§ Directions
Please read the article about the handwriting of the Constitution and name the historian who was commissioned to determine the identity of the engrosser.

§ Extracted text
· · · ·

Features appear in each issue of Pennsylvania Heritage showcasing a variety of subjects from various periods and geographic locations in Pennsylvania.

Long before the bicentennial of the United States Constitution rendered them ubiquitous, the pen strokes We the People probably formed the most famous and sacred piece of handwriting in the Western world. The original lettering, seen by swarms of visitors to the document’s repository in the nation’s capital, is the very script of the Constitution signed by members of the Constitutional Convention on September 17, 1787.

The document is the focal point of the two hundredth anniversary commemorations and its distinctive script has been reproduced widely – on video screens, in grand traveling exhibits and on sweatshirts, souvenir tumblers and banks. But the Pennsylvanian who “engrossed” – transcribed in a bold hand – those venerated parchments remains as little celebrated as any humble clerk of the eighteenth century.

Because the proceedings of the Constitutional Convention were secret and most of the official records destroyed, no document exists to this day to positively identify the scribe. To mark the sesquicentennial of the Constitution in 1937, historian John Clement Fitzpatrick of the Library of Congress was commissioned to use every technique at his disposal to determine the identity of the engrosser. The Constitution has been on public display at the Library of Congress since 1924, and one of the most common of visitors’ questions – “Who did the lettering?” – had been unanswered.

Fitzpatrick set to work, rummaging through handwriting specimens of every possible clerk or scribe in and around the Constitutional Convention of 1787. He discovered one valuable clue in a treasury memorandum from the Continental Congress regarding payment for certain expenses incurred during the meeting. Dated September 31, 1787, the memorandum officially allocated thirty dollars to “the clerks employed to transcribe and engross.”

· · · ·

§ Data provided
Machine-learning estimates for possibly hypothetical materials:

[ML-DFT-r2SCAN] SrSiN2 (space group I-42d), at a temperature of 300 K: isotopically pure κ_ph = 9.0 W m-1 K-1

· · · ·

§ Written answer
John Clement Fitzpatrick of the Library of Congress